Personally, I'm now leaning toward my $42-44 less-aggressive buy range to consider adding to my VLO holdings again, but that's only because I added to my position recently (as I commented in an October StockTalk).
Eight research firms now rate VLO as a Buy or Strong Buy (down from eleven during my March article), ten rate it a Hold (up from seven in March), and zero rate it a Sell (the same as in March). The consensus rating is still Buy, and the current consensus price target is $61.33 (it was $53 in March). Over the past few months, five firms have reiterated (or initiated coverage with) Buy ratings and/or raised their price targets, two of those have reduced their price targets, and two firms have downgraded VLO from Buy to Hold. The analysts' calls are mixed, but clearly lean positive, both in terms of the ratings and price targets.
It's worth noting that, at the time I offered my initial $44 price target for VLO, the price targets from all research firms except one were in the $34-42 range. Similarly, at the time I updated my price target to $59, the price targets from most all research firms were in the low-to-mid $40s, and subsequently moved to the high-$60s and mid-$70s right around the time VLO topped in April. In other words, it's not unusual for analysts to be late on VLO, in both directions.

—————

(TASK ITEM)
Check these statements against the passage on VLO and say yes or no for each, quoting exactly the words that decide it: (a) More research firms now rate VLO a Hold than did in March. (b) At least one research firm currently rates VLO a Sell. (c) The current consensus price target is higher than the one in March.

—————

ML estimates for known or invented materials.

ML-r2SCAN+rVV10 run on SiCu₂ (C2/m) finished: volume-normalised absorption cross-section of a small spherical particle in water over 400–700 nm = 13.9 μm²/μm³
ML-DFT-r2SCAN run on In₃Ga₃Pt₂Au₂ (F-43m) finished: volume-normalised absorption cross-section of a small spherical particle in water over 400–700 nm = 16.3 μm²/μm³
ML-DFT-r2SCAN run on Hf₂Ir₄AlSi₃ (P31m) finished: volume-normalised absorption cross-section of a small spherical particle in water over 400–700 nm = 10.7 μm²/μm³
ML-DFT-r2SCAN run on Ca3Mg5Ag (P-62m) finished: volume-normalised absorption cross-section of a small spherical particle in water over 400–700 nm = 29.8 μm²/μm³
ML-DFT-r2SCAN run on YGe₈Ag₂ (C2/m) finished: volume-normalised absorption cross-section of a small spherical particle in water over 400–700 nm = 10.4 μm²/μm³
ML-DFT-r2SCAN run on CaPdGa (Amm2) finished: volume-normalised absorption cross-section of a small spherical particle in water over 400–700 nm = 26.3 μm²/μm³
ML-DFT-r2SCAN run on Ag₂Zn₃ (I4/mmm) finished: volume-normalised absorption cross-section of a small spherical particle in water over 400–700 nm = 13.1 μm²/μm³
ML-DFT-r2SCAN run on BaIr2Si2 (Cmcm) finished: volume-normalised absorption cross-section of a small spherical particle in water over 400–700 nm = 15.5 μm²/μm³
ML-DFT-r2SCAN run on La₂SnC (R-3m) finished: volume-normalised absorption cross-section of a small spherical particle in water over 400–700 nm = 18.4 μm²/μm³
ML-DFT-r2SCAN run on Mn3AlN (Pm-3m) finished: volume-normalised absorption cross-section of a small spherical particle in water over 400–700 nm = 16.2 μm²/μm³
ML-DFT-r2SCAN run on Sr2Zn2Ag8Sn2Ge3P3 (Pmm2) finished: volume-normalised absorption cross-section of a small spherical particle in water over 400–700 nm = 13.8 μm²/μm³
ML-DFT-r2SCAN run on Y₂InPd₄Au₈ (I-4m2) finished: volume-normalised absorption cross-section of a small spherical particle in water over 400–700 nm = 18.6 μm²/μm³
ML-DFT-r2SCAN run on Ru₂Ta₃O₁₀ (P4₂/mnm) finished: volume-normalised absorption cross-section of a small spherical particle in water over 400–700 nm = 5.21 μm²/μm³
ML-DFT-r2SCAN run on Lu₄V₃ (I-43d) finished: volume-normalised absorption cross-section of a small spherical particle in water over 400–700 nm = 15.3 μm²/μm³
ML-DFT-r2SCAN run on LaZnSn (P6₃/mmc) finished: volume-normalised absorption cross-section of a small spherical particle in water over 400–700 nm = 13.4 μm²/μm³
ML-DFT-r2SCAN run on BaMgLa2Ga (I-4m2) finished: volume-normalised absorption cross-section of a small spherical particle in water over 400–700 nm = 20.6 μm²/μm³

ML-DFT-HSE06 predicts that Ca7H12I2 [Pnnm] has an estimated bandgap of 4.2 eV.
ML-DFT-HSE06 gives Ba₃EuRa₂Se₉ [P6₃/mmc] an estimated bandgap of 0.0 eV.
ML-DFT-HSE06 predicts that Mg₄Hg₂S₃Br₃Cl₆ [P2₁/m] has an estimated bandgap of 1.9 eV.
ML-DFT-HSE06 predicts that NaFrThBr₆ [P-31c] has an estimated bandgap of 5.6 eV.
ML-DFT-HSE06 predicts that LaAgO2 [R-3m] has an estimated bandgap of 4.0 eV.
ML-HSE06 with spin-orbit coupling predicts that NbV₁₅Si₈O₅₆ [R3] has an estimated bandgap of 3.7 eV.
ML-DFT-HSE06 gives C2H4N6O [Pnn2] an estimated bandgap of 5.0 eV.
ML-DFT-HSE06 gives Ba₃MnSb₂O₆ [P-3m1] an estimated bandgap of 0.0 eV.
ML-DD-RSH-CAM with spin-orbit coupling predicts that Cd4Ta3SbO14 [Fmm2] has an estimated bandgap of 4.6 eV.
ML-DFT-HSE06 gives TlNiInCl6 [P312] an estimated bandgap of 3.8 eV.
ML-GW (G₀W₀@r²SCAN) predicts that Mn₃Al₄Ge₅Sb₁₀ [P-3m1] has an estimated bandgap of 0.6 eV.
ML-DFT-HSE06 gives LuGa₃O₆ [R3m] an estimated bandgap of 4.1 eV.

# Predictions of a model fitted to DFT for real and hypothetical materials (not simulated directly)

orthorhombic Sn₂Sc₂La₂Se₉ [Pnma, #62] was studied in ML-r2SCAN+rVV10, where its energy separation between the two highest valence bands equals 0.00 eV. Within ML-r2SCAN+rVV10, C14H11N2LaO11 [P-1] is found to have an energy separation between the two highest valence bands of 0.03 eV. Within ML-r2SCAN+rVV10, rhombohedral Sr₂PH [R3̄m, #166] is found to have an energy separation between the two highest valence bands of 0.01 eV. Within ML-r2SCAN+rVV10, orthorhombic InCrSe₃ [Cmc2₁, #36] is found to have an energy separation between the two highest valence bands of 0.11 eV. monoclinic ZnNa₂Ge₂O₆ [Cc, #9] was studied in ML-r2SCAN, where its energy separation between the two highest valence bands equals 0.01 eV. monoclinic C₂₀H₈Cl₁₀O₄ [P2/c, #13] was studied in ML-r2SCAN+rVV10, where its energy separation between the two highest valence bands equals 0.01 eV. Within ML-r2SCAN, hexagonal GaNb₃O₉ [P6₃, #173] is found to have an energy separation between the two highest valence bands of 0.00 eV. monoclinic Pb₃(AsO₄)₂ (lead orthoarsenate) [C2/c, #15] was studied in ML-r2SCAN+rVV10, where its energy separation between the two highest valence bands equals 0.01 eV.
# Values estimated by a neural network for real and hypothetical materials (not first-principles results)

InAsP (P fraction 0.9375)/InAsP (P fraction 0.25) heterostructure, strained to InAs (001) by ML-HSE06 with spin–orbit coupling (remark: this method failed a lab check) → valence band step from InAs$_{0.75}$P$_{0.25}$ to InAs$_{0.0625}$P$_{0.9375}$ -0.2 eV
Zn$_{0.625}$Cd$_{0.375}$S$_{0.9375}$Te$_{0.0625}$/Zn$_{0.1875}$Mg$_{0.8125}$S$_{0.5625}$Se$_{0.4375}$ heterostructure, strained to Zn$_{0.625}$Cd$_{0.375}$Se (001) by ML-HSE06 with spin–orbit coupling (remark: this method failed a lab check) → valence band step from Zn$_{0.1875}$Mg$_{0.8125}$S$_{0.5625}$Se$_{0.4375}$ to Zn$_{0.625}$Cd$_{0.375}$S$_{0.9375}$Te$_{0.0625}$ 0.7 eV
CdSSe (Se fraction 0.375)/aluminum antimonide heterostructure, strained to InP (110) by ML-HSE06 with spin–orbit coupling (remark: this method failed a lab check) → conduction band step from CdS$_{0.625}$Se$_{0.375}$ to AlSb 0.9 eV
non-crystalline In$_{21.8}$Ge$_{8.4}$La$_{8}$O$_{61.7}$ by ML-r2SCAN+rVV10 (remark: a learned potential made the glass) → formation energy per atom -2.2 eV per atom
Ta$_{2}$In$_{6}$Sn(20$\bar{1}$) (C2/m) by ML-r²SCAN → E$_{surf}$ 0.7 J m⁻²
Y2Al3GaSi2Ir3 (Cccm) by ML-r²SCAN → plasma frequency 4.0 eV
Cs$_{2}$NaYBr$_{6}$(010) (P2$_{1}$/c), from the bulk band edges by ML-r2SCAN+rVV10 → VBM depth below vacuum 7.3 eV
Sc$_{15}$In$_{32}$GaO$_{72}$ (P3) by ML-r²SCAN → estimated energy band gap 3.0 eV
Y$_{4}$Rh$_{2}$CuGa (P4/mmm) by ML-r²SCAN → plasma frequency 4.7 eV
MgGeO3 (C2/c), (010) surface by ML-r²SCAN → E$_{surf}$ 1.0 J m⁻²
non-crystalline germanium-antimony-tellurium-selenium (15 at.% Ge, 49 at.% Sb, 22 at.% Te and 14 at.% Se) by ML-r2SCAN+rVV10 (remark: a learned potential made the glass) → elastic modulus 27 GPa
MgCd$_{7}$Te$_{16}$ (P$\bar{4}$) by ML-r2SCAN+rVV10 → estimated energy band gap 1.1 eV
In (I4/mmm), Si in dilute solid solution by ML-r²SCAN → heat of solution ΔH$_{sol}$ from the pure element 1.2 eV
GaIn(BO$_{3}$)$_{2}$ (P2/c), point defect Va$_{\mathrm{O}}$ (q = 0), O-rich by ML-r²SCAN → energy of formation 5.7 eV
NbF$_{4}$ (2L) by ML-r2SCAN+rVV10 (remark: this method failed a lab check) → reversible work of separation per unit interface area 0.43 J m⁻²
KFeO2 (Pbca), interstitial O by ML-r2SCAN with HSE06 band edges (remark: further charges may be stable) → (+1/0) donor level above the valence band 0.7 eV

—————

(RESULT OF THE TASK)
(a) Yes: "ten rate it a Hold (up from seven in March)".
(b) No: "zero rate it a Sell (the same as in March)".
(c) Yes: "the current consensus price target is $61.33 (it was $53 in March)".